An asteroid half the size of a football field will give Earth
the ultimate close shave this month, passing closer than many satellites
when it whizzes by. But it won't hit the planet, NASA scientists say.
The asteroid 2012 DA14
will fly by Earth on Feb. 15 and zip within 17,200 miles (27, 680
kilometers) of the planet during the cosmic close encounter. The
asteroid will approach much closer to Earth than the moon, and well
inside the paths of navigation and communications satellites. "This is a record-setting close approach," Don Yeomans, the head of NASA's asteroid-tracking program, said in a statement.

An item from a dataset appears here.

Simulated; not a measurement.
{"formula": "Sr5P8", "space_group": "C2/m", "property": "point defect", "of": {"defect": "N on P's site", "site": ["P", "4i", 0.2891, 0, 0.7391]}, "method": {"name": "r²SCAN+rVV10 supercell at one k-point, searched from several starting structures in PBEsol, corrected for its size, and set against HSE06's band edges", "program": "VASP 6.6.1, with our DFT code for the band edges and the permittivity, and pydefect 0.10.1 for the correction"}, "notes": ["Charges from +2 to −2 were calculated, in a supercell of 52 atoms whose images lie 11.4 Å apart. There, at one mean-value k-point, away from Γ, VASP relaxed 17 defect structures with PBEsol, and then, with r²SCAN+rVV10, the best at each charge that the defect held. A relaxation stops, often at its first step in the second functional, once it is predicted to gain under 4 meV more in the first or 8 meV in the second, and that gain is counted. One that runs out of steps may have up to 50 meV left. The size correction (after Kumagai and Oba) uses a static permittivity of 14 to 23 by axis. Of three sites it is on the one that is lowest at a charge of 0, by 0.12 and 2.90 eV in PBEsol. Its other charges were started only there, and on another site its levels may differ.", "N₂ is taken as no richer than at 1000 K and 1 bar, and all else is at 0 K.", "The remaining notes are on the crystal's structure and ground state.", "The gap in r²SCAN+rVV10 is typically 20 to 30% too narrow, by our tests."], "caution": "Some of these results are doubtful; see the notes after them.", "values": {"host_band_gap_eV": 1.87, "stable_charges": [0], "transition_levels": [], "formation_energy_with_fermi_level_at_valence_band_top_eV": {"0": 1.23, "-1": 3.73, "-2": 5.48}, "formation_energy_with_fermi_level_in_mid_gap_eV": 1.23, "growth_for_these_energies": {"favours_the_defect": "most", "chemical_potentials_from_elements_at_0_K_eV": {"N": -1.24, "P": -0.29}, "in_equilibrium_with": ["solid Sr₃P₄ from the Materials Project", "solid SrP₃ from the Materials Project", "solid SrP₂N₄ from the Materials Project"]}}, "structure": {"cell": {"a": 7.219, "b": 12.406, "c": 7.826, "beta": 108.19}, "sites": [["Sr", "2a", 0, 0, 0], ["Sr", "4g", 0, 0.3234, 0], ["Sr", "4h", 0, 0.1651, 0.5], ["P", "4i", 0.2891, 0, 0.7391], ["P", "4i", 0.4481, 0, 0.3393], ["P", "8j", 0.2245, 0.3527, 0.7352]], "relaxed_in": "r²SCAN+rVV10", "starting_structure": "a calculated one, made by putting other elements into a structure from the Materials Project or the Crystallography Open Database and relaxing it with the learned potential PET-OMat"}, "ground_state": {"method": "r²SCAN+rVV10", "program": "our DFT code", "energy_above_hull_meV_per_atom": 5, "magnetic_order": "none"}, "notes_on_the_results": {"notes": ["Aligned by the mean electrostatic potential, HSE06's valence-band top lies 0.32 eV below r²SCAN+rVV10's, and its conduction-band bottom 0.14 eV above r²SCAN+rVV10's, whose gap is 1.41 eV with the supercell's settings. Unless it is said below, a deep level stays put while those edges move, so its depth changes by that edge's shift.", "The defect is neutral at every Fermi level, with no level in the gap. No negative state was found to be stable in the gap (though the crossing (0/−2) lies only 0.26 eV inside the conduction band).", "At a charge of 0, it has 1 P at 1.62 Å, where P had 1 P at 2.17 Å, and lies 0.4 Å off the site.", "At a charge of −2 it or the atoms near it can rearrange, but the best such structure that was found misses being stable by 0.52 eV where it comes nearest: it has 1 P at 1.66 Å, where P had 1 P at 2.17 Å, and lies 0.6 Å off the site, and one P atom has moved 0.7 Å towards the defect's site.", "These energies put the crystal 5 meV per atom above its competing phases of other formulas, which is within the functional's error, so it is taken as level with them, which narrows the chemical potentials' range or fixes them.", "At a charge of −1, where it isn't stable, the last carriers may be the band's own, which only so small a cell holds near the defect. An electron that might trap itself beside it wasn't sought. Only the nearest neighbours are listed, so longer bonds may be left out."], "on_the_method": {"known_error": "This sort of defect wasn't checked systematically, but donors' levels deeper than 0.1 eV were 0.4 eV from measured ones on average, and anion vacancies' 0.6 eV; formation energies were 0.5 eV off for Schottky and Frenkel pairs, nearly all in halides, and a like calculation of neutral oxygen vacancies was 0.8 eV off."}}, "run_times": {"this_property": ["Our DFT code, r²SCAN single point, 2 runs (13 atoms): 5 s (30 k-points) and 23 s (120 k-points) on 4 vCPUs (AMD EPYC).", "Our DFT code, r²SCAN single point with band energies, 2 runs (13 atoms, 30 k-points): 6 s (bands at 46 k-points) and 10 s (bands at 78 k-points) on 16 vCPUs (AMD EPYC).", "Our DFT code, r²SCAN single point with band energies, 2 runs (13 atoms, 30 k-points): 13 s (bands at 10 k-points) and 14 s (bands at 30 k-points) on 4 vCPUs (AMD EPYC).", "Our DFT code, HSE06 single point with band energies (13 atoms, 48 k-points, bands at 6 k-points): 2.8 min on 16 vCPUs (AMD EPYC).", "Our DFT code, r²SCAN single point with band energies (13 atoms, 63 k-points, bands at 4 k-points): 12 s on 4 vCPUs (Intel Xeon).", "Our DFT code, r²SCAN DFPT Γ-point phonons, permittivity and Born charges with their ground state (13 atoms, 84 k-points, further k-points of its own for the field's response): 74 s on 16 vCPUs (AMD EPYC).", "pydefect, finite-size charge corrections, 24 runs: 2 to 5 s each on 4 vCPUs, summing to 63 s.", "Its runs, timed or not, include those on the perfect crystal, and any on an element, but not those behind its hull of competing phases."]}}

"Since regular sky surveys began in the 1990s, we've never seen an object this big get so close to Earth."
"2012 DA14 will definitely not hit Earth. The orbit of the asteroid is known well enough to rule out an impact," Yeomans, who heads the Near-Earth Object Program at NASA's Jet Propulsion Laboratory in Pasadena, Calif. He added that the odds it will slam into a satellite are "extremely remote."
A fairly typical asteroid such as 2012 DA14 — which measures 150 feet (45 meters) across — zips by Earth about every 40 years, but only strikes every 1,200 years, Yeomans estimated, and the impact of such an object would not be catastrophic over a wide area.
Asteroid 2012 DA14 is about the same size of the object that exploded in the atmosphere above Siberia in 1908, leveling hundreds of square miles in what scientists now call the "Tunguska Event," NASA officials explained.
Yeomans said an asteroid similar in size to 2012 DA14 slammed into Earth 50,000 years ago to create the famed Meteor Crater in Arizona. But the Meteor Crater asteroid was made of iron, which made its impact especially strong.
When asteroid 2012 DA14 zooms by Earth, NASA scientists will be tracking the space rock closely.
The observation campaign should help astronomers build a 3-D map asteroid of 2012 DA14, as well as refine estimates on the space rock's shape, spin and reflectivity, NASA officials said.
Since the object will be moving across the sky so fast, only the most experienced amateur astronomers are likely to catch its close pass. But it could be a challenge.
"The asteroid will be racing across the sky, moving almost a full degree (or twice the width of a full moon) every minute," Yeomans said. "That's going to be hard to track."